On Monday, 5 August 2013 at 15:18:42 UTC, John Colvin wrote:
better:
foreach (...)
{
auto tmp = std.string.tolower(fext[0]);
if(tmp == "doc" || tmp == "docx"
|| tmp == "xls" || tmp == "xlsx"
|| tmp == "ppt" || tmp == "pptx")
{
continue;
}
}
but still not super-fast as (unless the compiler is very
clever) it still means multiple passes over tmp. Also, it
converts the whole string to lower case even when it's not
necessary.
If you have large numbers of possible matches you will probably
want to be clever with your data structures / algorithms. E.g.
You could create a tree-like structure to quickly eliminate
possibilities as you read successive letters. You read one
character, follow the appropriate branch, check if there are
any further branches, if not then no match and break. Else,
read the next character and follow the appropriate branch and
so on.... Infeasible for large (or even medium-sized)

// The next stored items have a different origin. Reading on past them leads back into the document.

Calculated properties

At the PBE level, ScGaN2 [P3m1] (+2% biaxial strain in the (11-20) plane) shows an E(ε) − E(0) of 7.682 meV atom⁻¹ and an avg. in-plane stress (+ = tension) of 4.805 GPa.
According to PET-OMAD-S (machine-learned potential), LT-TiPtGe (+2.4% uniaxial strain along [001], other dimensions held) has an E(ε) − E(0) of 6.198 meV atom⁻¹ and a tension-positive uniaxial stress of 4.767 GPa.
At the PET-MAD-S 1.6 (machine-learned potential) level, GaAl3O6 [Cm] (+2% biaxial strain in the (100) plane, other dimensions held) shows an E(ε) − E(0) of 10.25 meV atom⁻¹ and an avg. in-plane stress (+ = tension) of 8.218 GPa.
At the PET-MAD-S 1.6 (machine-learned potential) level, tetragonal pentatantalum trisilicide (-1% biaxial strain in the (110) plane) shows an E(ε) − E(0) of 4.177 meV atom⁻¹ and an avg. in-plane stress (+ = tension) of -4.273 GPa.
At the LDA level, MgZn3O4 [Cm] (+2.4% biaxial strain in the (100) plane, other dimensions held) (remark: doubtful: it includes the strain energy of another functional's geometry) shows an E(ε) − E(0) of 27.92 meV atom⁻¹.
According to PET-OMAD-S+D3(BJ) (machine-learned potential), Ca2TiGeN4 [I-4] (-2% uniaxial strain along [100]) has an E(ε) − E(0) of -6.484 meV atom⁻¹ and a tension-positive uniaxial stress of -1.836 GPa.
According to GFN1-xTB (tight binding), Ga6N5P [P3m1] (+3% biaxial strain in the (0001) plane, other dimensions held) has an E(ε) − E(0) of 15.32 meV atom⁻¹ and an avg. in-plane stress (+ = tension) of 5.225 GPa.
At the Tersoff (force field) level, wurtzite gallium arsenide (+2.4% biaxial strain in the (0001) plane, other dimensions held) shows an E(ε) − E(0) of 13.20 meV atom⁻¹ and an avg. in-plane stress (+ = tension) of 3.704 GPa.
At the CHGNet 0.3.0 (machine-learned potential) level, HfVO4 [Cmmm] (+1.5% biaxial strain in the (001) plane) shows an E(ε) − E(0) of 4.635 meV atom⁻¹ and an avg. in-plane stress (+ = tension) of 4.434 GPa.
According to MACE-MPA-0 (machine-learned potential), Suzuki phase Na6MnCl8 (+3% uniaxial strain along [110], other dimensions held) has an E(ε) − E(0) of 2.211 meV atom⁻¹ and a tension-positive uniaxial stress of 0.942 GPa.
According to WC, BiSbSe3 [Cc] (-2% biaxial strain in the (100) plane) has an E(ε) − E(0) of 5.556 meV atom⁻¹ and an avg. in-plane stress (+ = tension) of -1.712 GPa.
According to ADP (force field), alpha-Zr [P63/mmc] (-1.2% biaxial strain in the (0001) plane) has an E(ε) − E(0) of 4.543 meV atom⁻¹ and an avg. in-plane stress (+ = tension) of -2.623 GPa.
According to PBE, Na12Au2CuAgO8 [Amm2] (-3% biaxial strain in the (001) plane, other dimensions held) has an E(ε) − E(0) of 10.84 meV atom⁻¹ and an avg. in-plane stress (+ = tension) of -3.422 GPa.
According to GFN1-xTB (tight binding), wurtzite gallium phosphide [P63mc] (-1% biaxial strain in the (0001) plane) has an E(ε) − E(0) of 2.306 meV atom⁻¹ and an avg. in-plane stress (+ = tension) of -1.657 GPa.
At the LDA level, Sc2In2GaN5 [R3m] (+0.75% biaxial strain in the (0001) plane) shows an E(ε) − E(0) of 1.644 meV atom⁻¹ and an avg. in-plane stress (+ = tension) of 3.426 GPa.
At the rigid-ion Morse (force field) level, Ba2ZrTiO6 [P4/mmm] (+2% biaxial strain in the (001) plane) shows an E(ε) − E(0) of 10.72 meV atom⁻¹ and an avg. in-plane stress (+ = tension) of 5.980 GPa.
At the WC level, AlB2 (aluminum diboride) [P6/mmm] (+2.25% biaxial strain in the (10-10) plane, other dimensions held) shows an E(ε) − E(0) of 12.45 meV atom⁻¹ and an avg. in-plane stress (+ = tension) of 9.652 GPa.
According to PET-MAD-S 1.6+D3(BJ) (machine-learned potential), NaCuSe [P4/nmm] (+2.4% biaxial strain in the (110) plane, other dimensions held) has an E(ε) − E(0) of 6.588 meV atom⁻¹ and an avg. in-plane stress (+ = tension) of 2.260 GPa.
According to SevenNet-0 (machine-learned potential), FeNi2O4 [Fd-3m] (-0.75% biaxial strain in the (001) plane) has an E(ε) − E(0) of 0.447 meV atom⁻¹ and an avg. in-plane stress (+ = tension) of -0.932 GPa.
At the LDA level, MgCd2STe2 [Imm2] (+3% biaxial strain in the (100) plane) shows an E(ε) − E(0) of 11.73 meV atom⁻¹ and an avg. in-plane stress (+ = tension) of 2.184 GPa.
According to PET-OMat-S (machine-learned potential), hexagonal lithium peroxide [P63/mmc] (+0.75% biaxial strain in the (0001) plane) has an E(ε) − E(0) of 0.631 meV atom⁻¹ and an avg. in-plane stress (+ = tension) of 1.606 GPa.
According to SevenNet-l3i5 (machine-learned potential), Sc2InGaO6 [P-3m1] (+1.5% uniaxial strain along [0001], other dimensions held) has an E(ε) − E(0) of 2.151 meV atom⁻¹ and a tension-positive uniaxial stress of 3.602 GPa.
According to GFN1-xTB (tight binding), anatase titanium dioxide (+1% biaxial strain in the (001) plane) has an E(ε) − E(0) of 1.349 meV atom⁻¹ and an avg. in-plane stress (+ = tension) of 2.103 GPa.
At the optB86b-vdW level, SnPbGe2 [P-4m2] (-0.5% biaxial strain in the (110) plane) shows an E(ε) − E(0) of 0.275 meV atom⁻¹ and an avg. in-plane stress (+ = tension) of -0.291 GPa.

We ran G0W0@r2SCAN on tetragonal SrO₂ (space group I4/mmm, no. 139) and found that its theoretical least direct gap by G0W0, before the exciton is 5.91 eV.
We ran PBEsol on B11 TiAu (space group P4/nmm, no. 129) and found that its formation energy is -0.47 eV per atom.
When MgHf4N5 (space group I4/m) is calculated with r²SCAN, the net magnetic moment is 0.00 μB per atom.
We ran r2SCAN+rVV10 on a (110)-oriented surface of orthorhombic Li₂Tl₂GeTe₄ (space group Ibam, no. 72) and found that its surface energy is 0.28 J/m².
We ran r²SCAN on tetragonal ErNi₄P₂ (space group P4₂/mnm, no. 136) and found that its volume is 12.5 Å³ per atom.
When trigonal ZnGe(PO₄)₂ (space group P3₂21, no. 154) is calculated with r2SCAN+rVV10, the formation energy is -2.14 eV per atom.
When a (100)-oriented surface of tetragonal CaLa₂Sb₂ (space group P4/mbm, no. 127) is calculated with r2SCAN+rVV10, the surface energy is 0.87 J/m².
When a (0001)-oriented surface of trigonal BiCrTeO₆ (space group P-31c, no. 163) is calculated with r²SCAN, the ionization potential is 4.53 eV.
When orthorhombic SrV₂O₅ (space group Pmmn, no. 59) is calculated with r²SCAN, the formation energy is -2.91 eV per atom.
We ran r2SCANh on tetragonal spinel LiZnNbO4 (space group P4322) and found that its theoretical band gap is 4.36 eV.
We ran r2SCAN+rVV10 on the (01-15) surface of HgCdTe2 (space group R3m) (remark: may be polar) and found that its surface energy is 0.39 J/m².
When trigonal Mg₃SeS₂ (space group P-3m1, no. 164) (temperature: 300) is calculated with r2SCAN+rVV10, the lattice thermal conductivity in its best direction at 300 K by the Boltzmann equation in r2SCAN is 6.58 W/(m K), the mean lattice thermal conductivity with one isotope of each element at 300 K by the Boltzmann equation in r2SCAN is 6.48 W/(m K), the share of the heat-carrying phonons' scattering that is by four-phonon collisions at 300 K by the Boltzmann equation in r2SCAN is 11.0 %, the free path beyond which half of the heat is carried at 300 K by the Boltzmann equation in r2SCAN is 15.1 nm, the lattice thermal conductivity along a at 300 K by the Boltzmann equation in r2SCAN is 6.58 W/(m K) and the lattice thermal conductivity along b at 300 K by the Boltzmann equation in r2SCAN is 6.58 W/(m K).
When tetragonal Mg₁₄ZnVO₁₆ (space group P4/mmm, no. 123) is calculated with r2SCAN+U, the bulk modulus is 170 GPa.
When tetragonal Sc₅Ga₂Bi (space group I4/mcm, no. 140) is calculated with r²SCAN, the width of the hyperbolic range of photon energy is 0.00 eV, the chroma C* is 7, the lightness L* is 71, the redness a* is 4, the yellowness b* is 6 and the least plasma energy over polarisations is 1.98 eV.
We ran r²SCAN on hexagonal LaAu₂Al₃ (space group P6/mmm, no. 191) and found that its bulk modulus is 107 GPa.
When kesterite CuZn₂InS₄ is calculated with an optimally tuned hybrid (PBE-based, with a spin-orbit correction), the theoretical excess of the least direct gap over the band gap, by the optimally tuned hybrid is 0.00 eV.
When Bi6NpO12 (space group R-3) is calculated with r2SCAN+rVV10, the free path beyond which half of the heat is carried at 300 K by the Boltzmann equation in r2SCAN is 26.5 nm and the share of the heat-carrying phonons' scattering that is by four-phonon collisions at 300 K by the Boltzmann equation in r2SCAN is 11.0 %.
When triclinic Na₂Ca₂Si₅O₁₃ (space group P-1, no. 2) is calculated with r²SCAN, the lattice thermal conductivity in its best direction at 300 K by the Boltzmann equation in r2SCAN is 2.04 W/(m K).
When rhombohedral KPt₂S₃ (space group R-3m, no. 166) is calculated with r²SCAN, the formation energy is -0.81 eV per atom.
We ran r²SCAN on a (130)-oriented surface of orthorhombic YSn₂ (space group Cmcm, no. 63) and found that its work function is 3.94 eV.
When beta-NaFeO2-type MgSnN₂ is calculated with Boltzmann equation in r2SCAN+rVV10, the share of the lattice thermal conductivity that is tunnelling between modes at 300 K by the Boltzmann equation in r2SCAN is 0.22 %, the ratio of the lattice thermal conductivity in r2SCAN with dispersion forces at 300 K in the best direction to that in the worst is 1.13, the lattice thermal conductivity in r2SCAN with dispersion forces at 300 K in the worst direction is 42.51 W/(m K), the mean width of the phonons, as a share of their frequency, in r2SCAN with dispersion forces at 300 K is 0.4 % and the mean lattice thermal conductivity at 300 K by the Boltzmann equation in r2SCAN is 44.58 W/(m K).
We ran anisotropic Eliashberg theory in r2SCAN on rhombohedral CaTaN₂ (space group R-3m, no. 166) and found that its superconducting temperature by anisotropic Eliashberg theory in r2SCAN is 16.2 K.
When orthorhombic Ni₃(BO₃)₂ (space group Pnnm, no. 58) is calculated with r²SCAN, the formation energy is -1.81 eV per atom.
When the (133) surface of C2F6 (space group C2/m) is calculated with r2SCAN+rVV10, the surface energy is 0.11 J/m².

character-sets without hashing, but might be pretty fast for
a-z and a large number of short strings.
Arguably, you'd do even better with:
foreach (...)
{
auto tmp = std.string.tolower(fext[0]);
switch(tmp)
{
case "doc", "docx":
case "xls", "xlsx":
case "ppt", "pptx":
continue;
default:
}
}
Since it gives the compiler more wiggle room to optimize things
as it wishes. For example, it *could* (who knows :D !) implement
the switch as a hash table, or a tree.
BTW, a very convenient "tree-like" structure that could be used
is a "heap": it is a basic binary tree, but stored inside an
array. You could build it during compilation, and then simply
search it.
A possible optimization is to first switch on string length:
foreach (...)
{
auto tmp = std.string.tolower(fext[0]);
switch(tmp.length)
{
case 3:
switch(tmp)
{
case "doc", "xls", "ppt":
continue;
default:
}
break;
case 4:
switch(tmp)
{
case "docx", "xlsx", "pptx":
continue;
default:
}
break;
default:
}
}
That said, I'm not even sure this would be faster, so a bench
would be called for. Further more, I'd really be tempted to say
that at this point, we are in the realm of premature optimization.